## Requirement
According to the selected excerpt on contingent and buyout payments, what is the minimum percentage of the Additional Contingent Payment that must be paid in cash?

## Selected excerpt
________

For purposes of this Section
3.2(a),
any
attempt by an Owner to have the above referenced agreements to which he is
a
party deemed void or unenforceable by a court of law or equity shall be deemed
to be a violation of the Performance Period Requirements with respect to such
Owner.
(b) Additional
Contingent Payment.
In the
event that the Performance Multiple for each Performance Period is greater
than
one, following the completion of the third Performance Period and upon complete
satisfaction of the Performance Period Requirements for each Performance Period,
in addition to the payments called for by Section
3.2(a),
Buyer
shall pay Owner an amount equal to the sum of the maximum Contingent Payment
payable for each Performance Period multiplied by the difference between the
Performance Multiple for the applicable Performance Period and one; provided
that the
aggregate amount of the Contingent Payments and the Additional Contingent
Payment payable for all Performance Periods, shall not exceed, in the aggregate,
$1,500,000 (the “Additional
Contingent Payment Cap”).
Buyer
shall pay the Additional Contingent Payment in cash, shares of Zanett Stock
or a
combination of both, as Buyer shall determine in its sole discretion; provided,
however, that not less than 50% of the Additional Contingent Payment shall
be
paid in cash.
(c) Buyout
Payment.
Notwithstanding Section 3.1 or Section 3.2(a) and (b), Buyer shall have the
option of paying the Buyout Payment, as defined below, prior to the one year
anniversary of the Closing Date. If Buyer shall elect to make the Buyout
Payment, such Buyout Payment shall be deemed to be the “Consideration” for
purposes of this Agreement, and Buyer shall have no further obligation to make
any Contingent Payment or the Additional Contingent Payment to Seller. The
Buyout Payment shall be calculated as follows:
(i) If
Buyer
elects to pay the Buyout Payment on or prior to the six month anniversary of
the
Closing Date, the Buyout Payment shall be a lump sum cash payment of
$750,000.

________

## Available data
Calculated properties

amorphous InGaZnO4 cooled from the melt at 270 K/ps, O atom (bonded to 1 In, 1 Ga and 2 Zn at 1.84 to 2.18 Å), no defects, quench #4 | r²SCAN (remark: such values missed their lab check; a learned potential made the glass; the sign means little, as η is near 1) | ¹⁷O NMR quadrupolar coupling parameter C_Q 2.52 MHz | η (EFG) 0.91
β-phase Si3N4 (0001) surface with areal densities of 6.0 NH2/nm² and 6.0 NH/nm², band of the Si-C stretch of CH3 bonded to Si (mixed with the rock of CH3 bonded to Si; bend of NH bonded to two Si; one mode per cell) at the reacting site after the step N-H* + SiMe3Cl → N-SiMe3* + HCl, slab model with a cell area of 1.5 nm² | rev-vdW-DF2 (remark: the product may have lower forms) | average interatomic distance in the bonds that stretch 1.884 angstrom
α-cristobalite SiO2(101) with 4.9 single silanols per nm², reaction Mo(CO)6 → Mo(CO)5* + CO (neutral ligand's displacement), 1.63 nm² cell | ωB97M-V//r2SCAN+rVV10 (remark: not checked against measurements) | pre-reaction adsorption energy, negative when bound -0.57 eV | E(separated products) − E(separated reactants) 0.31 eV | energy of the adsorbed products relative to the separated reactants, before desorption 0.11 eV | product desorption energy 0.20 eV
GaAs, substitutional F impurity at the As site (F_As), ground-state configuration in each charge state | HSE06 | thermodynamic transition level ε(+2/0) relative to the valence band maximum at a hydrostatic volumetric strain of -1.5% 0.492 eV | thermodynamic transition level ε(+2/0) relative to the valence band maximum at a hydrostatic volumetric strain of +1.5% 0.641 eV | defect level (+2/0) above Ev with -2% biaxial strain in the (001) plane, in the energetically preferred orientation 0.267 eV | defect level (+2/0) above Ev with +2% biaxial strain in the (001) plane, in the energetically preferred orientation 0.501 eV | (+2/0) charge transition level above the VBM at -1% strain under uniaxial stress along [110], most favorable defect orientation 0.464 eV | (+2/0) charge transition level above the VBM at +1% strain under uniaxial stress along [110], most favorable defect orientation 0.557 eV
Ti(NH3)F* dissociation into TiF* and NH3* on the N/Ti-terminated TiN(100) surface | rev-vdW-DF2 (remark: this method puts whole depositions too far uphill) | ΔE of reaction with adsorbates at infinite separation 0.33 eV
Si–H bond cleavage in the silicon cluster model SiH2(SiH3)-H by OH⁻ in aqueous solution, 3 additional explicit water molecules, 1 M etchant, associative mechanism | ωB97M-V/C-PCM//B3LYP-D4 (remark: this method missed its lab check; the change with temperature is unreliable) | common logarithm of the transition-state theory (TST) rate per bond per second in 1 molar etchant at 80 °C 2.1
cation–anion codoped Pca2₁ HfO2 (Sc on 3.12% of cation sites, F on 1.56% of anion sites), zero pressure, one Hf31ScO63F SQS | HSE06 | tr(ε^S)/3 (static, relative) 20.5 | low-frequency dielectric constant along [100], the long axis, at constant strain 18.2 | clamped static relative permittivity along b 22.1 | static dielectric constant parallel to the polarization axis c at constant strain 21.3
beta-Ga2O3, O vacancy neighboring an O vacancy (V_O–V_O), first O site 3-coordinate by Ga, mean 1.91 Å, second O site 4-coordinate by Ga, mean 2.01 Å, spin-only moments 1 μB (charge +3) and 0 μB (charge +2), charge +2 in a higher-lying local minimum | HISS (remark: one charge is never the lowest (negative U); the pair isn't bound at some charges; such barriers missed their lab check, and real ones can be far lower) | classical electron trapping barrier from configuration-coordinate potential energy curves, defect charge +3 before capture 0.75 eV | Marcus barrier for conduction-band electron capture by the +3 charge state 0.33 eV
gas-phase dissociative ionization e⁻ + SiCl4(NHMe2) → SiCl3(NHMe2) + Cl⁺ + 2 e⁻ | PBE0-D3(BJ)//ωB97X-D3(BJ) (remark: not checked against measurements) | thermodynamic energy threshold E_thr at 0 K 17.06 eV
tetragonal (P42/nmc) Hf0.5Zr0.5O2 with Al on 6.25% of the cation sites and W on 3.12% of the cation sites, stress-free, one quasi-random Zr15Hf14Al2WO64 cell | PBEsol (remark: the same calculation in r2SCAN+rVV10 missed its lab check; the tetragonal cell is distorted, and is tetragonal only on average; the cell is held, and may deform if free) | tr(ε^S)/3 (static, relative) 55.5 | smallest principal static relative permittivity, strain-clamped 20.1 | ε2^S (static, ε1^S ≤ ε2^S ≤ ε3^S, principal values) 55.1 | highest principal static k value at fixed strain 91.3
adsorbed O2 on Al/Sc-terminated Al3Sc(111) | detailed balance with unit sticking on RPBE//rev-vdW-DF2 (remark: the same calculation in rev-vdW-DF2 missed its lab check on binding energies; some starts fell apart, so it may be short-lived) | lg(k_des/s⁻¹) at T = 200 °C -13.8 | lg(k_des/s⁻¹) at T = 300 °C -8.5 | lg(k_des/s⁻¹) at T = 400 °C -4.9
clean (001) surface of C54-type TiSi2, MoO2Br2 adsorbed, 1.57 nm² periodic slab model | RPBE//r2SCAN+rVV10 (remark: not checked against measurements; includes a rearrangement of the surface; the slab has a lower form) | molecular adsorption energy, E(surface + molecule) − E(surface) − E(molecule) -3.72 eV
polar orthorhombic HfO2 with Ce substituting for 6.25% of the cations, (001) film, +3% biaxial strain, one Hf30Ce2O64 SQS | PBEsol (remark: not checked against measurements) | lattice constant a 5.405 angstrom | lattice parameter b 5.197 angstrom | lattice constant c 4.985 angstrom
HfO2 (Pbcn, SG 60) with magnesium at 3.12% of cation sites, charge neutrality being kept by oxygen vacancies at 1.56% of oxygen sites, -1% biaxial strain relative to the polar phase's (001) plane, lowest-energy orientation for this phase, one Hf31MgO63 SQS cell | PBEsol (remark: not checked against measurements) | calculated electronic band gap (counting any defect levels) 4.04 eV
gas-phase reaction Rh(C2H4)2Cp → Rh(C2H4)Cp + C2H4 | ωB97M(2)//PBE0-D3(BJ) (remark: not checked against measurements) | reaction enthalpy at 298 K 181.3 kJ/mol
F(O) substitutional point defect at the 180° domain wall with (100) wall plane in FE orthorhombic Pca2_1 Hf0.5Zr0.5O2, with the tetragonal pattern reversed and the polar layers in register, cations ordered in planes that alternate along c, charge +1, defect at (0.25, 0.75, 0.25) of the non-polar parent's cell, 3-fold O site, one defect per 51 Å² of wall | PBEsol on r2SCAN+rVV10 geometries (remark: not checked against measurements; uncorrected for its images' field, which can attract the wall) | trapping energy of the defect at the domain wall, positive if attractive 0.273 eV | absolute difference in defect energy between the two domains 0.005 eV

________

## Solution for this task
At least 50% of the Additional Contingent Payment must be paid in cash.